What does the perfect watch look like? Automatic winding, three hands, a date display, accurate, sturdy and water resistant — you really don’t need more than that. No wonder the first watch with just these characteristics was a great success: the Rolex Datejust, which first appeared in 1945. Perfection is often achieved in small steps and so it was with Rolex. The brand introduced the water-resistant Oyster in 1926 and added the Perpetual automatic movement in 1931. The perfect watch for everyday wear was then created with the Oyster Perpetual Datejust.
Rolex founder Hans Wilsdorf not only had a feel for the needs of the market, he also knew how to position his brand and its innovative technology to be both interesting and eye-catching. The names he chose were ingenious: the waterproof Oyster case, the Perpetual movement (to describe the movement of the wrist that continuously winds the mainspring) and the Datejust model (to highlight the instantaneous advancement of the date at midnight).
At the beginning of 1945, the Datejust was only available in gold. And this was also its 40th anniversary year, so Rolex named the metal bracelet developed for the Datejust the “Jubilee” bracelet. By the end of the 1940s, the company began producing the Datejust in steel, which was powered by the Rolex 730 automatic movement in these early years.
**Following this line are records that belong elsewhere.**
DFT results

## TaMoN (R3m, rhombohedral)
PET-OMAD-S (machine-learned potential) results
second-order elastic constant C$_{44}$: 98.67 GPa
ν (Hill average): 0.345
polycrystalline longitudinal sound velocity: 5.729 km/s
v$_{t}$ (polycrystal): 2.789 km/s
Debye characteristic temperature from elastic data: 403.2 K

## SnPtS$_{4}$ (P3m1, trigonal), -2.4% uniaxial strain parallel to [11$\bar{2}$0]
PBE results
computed bandgap: 0.67 eV

## Fe$_{4}$Co$_{3}$Pt (Im$\bar{3}$m, cubic)
r2SCAN+rVV10 results
DOS near E$_{F}$ (about ±0.2 eV): 0.760 states/eV per atom
spin polarization near the Fermi level: -62.33 %
highest spin moment of any atom: 3.143 μB

## InGaNAs (I2$_{1}$2$_{1}$2$_{1}$, orthorhombic)
r²SCAN results
Debye characteristic temperature from elastic data: 344.9 K

## FeB-type titanium monosilicide, (001) in-plane biaxial strain of +1.2%
r²SCAN results
V/N: 15.0 Å³ per atom

## L12 Au$_{3}$Ni
PBEsol results
Fermi velocity averaged over the Fermi surface: 4.714 10⁵ m/s

## TaMoCo$_{2}$ (Cmmm, orthorhombic)
revTPSS results
remark: doubtful: the k-mesh, or the interpolation on it, may be too coarse
DOS near E$_{F}$ (about ±0.2 eV): 0.909 states/eV per atom
Fermi velocity averaged over the Fermi surface: 4.052 10⁵ m/s

## WC-type molybdenum monocarbide, external pressure of 3 GPa
PBE results
remark: without LO-TO splitting
highest phonon wavenumber at q = 0 (without LO–TO splitting): 600 cm-1

## WMo (Ama2), +0.8% biaxial strain in the (010) plane
optB88-vdW results
DOS near E$_{F}$ (about ±0.2 eV): 0.437 states/eV per atom

## K$_{5}$NaTe$_{3}$ (P$\bar{6}$2m, hexagonal)
r²SCAN results
computed bandgap: 1.55 eV

## HgO (P3221)
LDA results
formation enthalpy: -0.70 eV/atom
lab value: formation enthalpy -89.54 kJ/mol (red hexagonal)

## W$_{3}$ReSSe$_{7}$ (P3m1, trigonal)
PBE+D3(BJ) results
computed bandgap: 0.00 eV

## ZrTiSiGe (Pmm2, orthorhombic)
r²SCAN results
V/N: 17.1 Å³ per atom

## Ti$_{3}$MoSi$_{3}$Ge (Pmm2, orthorhombic), (001) in-plane biaxial strain of -2.4%
PBEsol results
computed bandgap: 0.00 eV

## monoclinic nickel diphosphide, (100) in-plane biaxial strain of -1.6%
PBEsol results
lattice constant a: 6.416 Å
unit-cell edge length b: 5.477 Å
length of lattice vector c: 5.489 Å
ρ: 4.769 g/cc
average nearest-neighbour interatomic distance: 2.148 Å
distance from phosphorus to the closest atom in its first coordination shell: 2.148 Å
lab value: NiP2 (C2/c): a = 6.374, b = 5.616, c = 5.629 Å (single crystal, 100 K, single-crystal X-ray diffraction, on the paper's own axes); unstrained NiP2 (C2/c): density 4.576 g/cm³ (x-ray)

## LaSnAlTiO$_{6}$ (F$\bar{4}$3m, cubic)
PBEsol results
CBM effective mass: 1.36 m0

## Ca$_{2}$Ga$_{2}$O$_{5}$ (Ima2, orthorhombic)
r²SCAN results
V/N: 12.1 Å³ per atom

## Zn7S6Se (R3m)
SevenNet-l3i5 (machine-learned potential) results
second-order elastic constant C$_{44}$: 24.67 GPa
ν (Hill average): 0.317
polycrystalline longitudinal sound velocity: 5.046 km/s
v$_{t}$ (polycrystal): 2.611 km/s
Debye characteristic temperature from elastic data: 316.8 K

## AlCu2InO4 (P-3m1), -2.4% biaxial strain in the (0001) plane, other dimensions held
LDA results
computed smallest direct gap: 1.409 eV

## Cd2HfSnO6 (C2/m)
vdW-DF-cx results
V/N: 12.6 Å³ per atom

## ordered NiP$_{0.5}$As$_{0.5}$ (Amm2, orthorhombic), (001) in-plane biaxial strain of -1%
PET-MAD-S 1.6 (machine-learned potential) results
V/N: 13.0 Å³ per atom

## AuCo$_{2}$AlO$_{4}$ (C2/m, monoclinic)
PBEsol results
DOS near E$_{F}$ (about ±0.2 eV): 0.356 states/eV per atom

## Be$_{2}$CGe (P6$_{3}$/mmc, hexagonal)
PBE results
V/N: 11.2 Å³ per atom

## Ti$_{2}$Sn$_{2}$S$_{7}$Se (P3m1, trigonal), +2.4% uniaxial strain parallel to [1$\bar{1}$00]
LDA results
V/N: 20.4 Å³ per atom

## TaNbO$_{5}$ (Pmn2$_{1}$, orthorhombic)
LDA results
lattice constant a: 3.811 Å
unit-cell edge length b: 3.868 Å
length of lattice vector c: 12.90 Å
ρ: 6.179 g/cc
average nearest-neighbour interatomic distance: 1.886 Å
distance from niobium to the closest atom in its first coordination shell: 1.813 Å

## MnP-type PtGe (Pnma), -3.6% biaxial strain in the (001) plane
LDA results
DOS near E$_{F}$ (about ±0.2 eV): 0.272 states/eV per atom

## AgC$_{12}$, 2D slab
PBEsol results
remark: doubtful: differences from other cells or methods may come from unequal k-meshes, smearings or other settings; without LO-TO splitting
highest phonon wavenumber at q = 0 (without LO–TO splitting): 1605 cm-1

## Sn$_{3}$Sb$_{2}$ (Pn$\bar{3}$m, cubic), (001) in-plane biaxial strain of +2%
PBE results
remark: doubtful: the k-mesh, or the interpolation on it, may be too coarse
DOS near E$_{F}$ (about ±0.2 eV): 0.351 states/eV per atom

## ordered Hf$_{0.5}$Zr$_{0.5}$N (C2/m, monoclinic), +2% uniaxial strain parallel to [100]
PET-OMAD-S (machine-learned potential) results
E(ε) − E(0): 3.879 meV per atom
tension-positive uniaxial stress: 5.225 GPa

## MoSn$_{3}$S$_{8}$ (R$\bar{3}$m, rhombohedral), (0001) in-plane biaxial strain of -1%
PBE results
DOS near E$_{F}$ (about ±0.4 eV): 0.477 states/eV per atom
E(ε) − E(0): 1.110 meV per atom
average in-plane stress (tensile positive): -0.725 GPa

## Hg5SeTe4 (I-4)
PBE results
formation enthalpy: -0.26 eV/atom

## TiSnS$_{4}$ (P$\bar{3}$m1, trigonal), ε$_{biax}$ = +2.4% in the (0001) plane, all other strains zero
TPSS results
hole effective mass (harmonic mean over directions): 0.724 m0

The design underwent slight changes at the beginning. Despite its exceptional wearability, Rolex did not rest on its laurels and continued making improvements to the Datejust. In 1954, Rolex added the famous Cyclops lens magnifier for the date. And beginning in 1955, the date advanced in the blink of an eye. In 1957, the new automatic movement 1065 allowed for a thinner case. Collectors know the watches built before this time as “Bubble Backs.”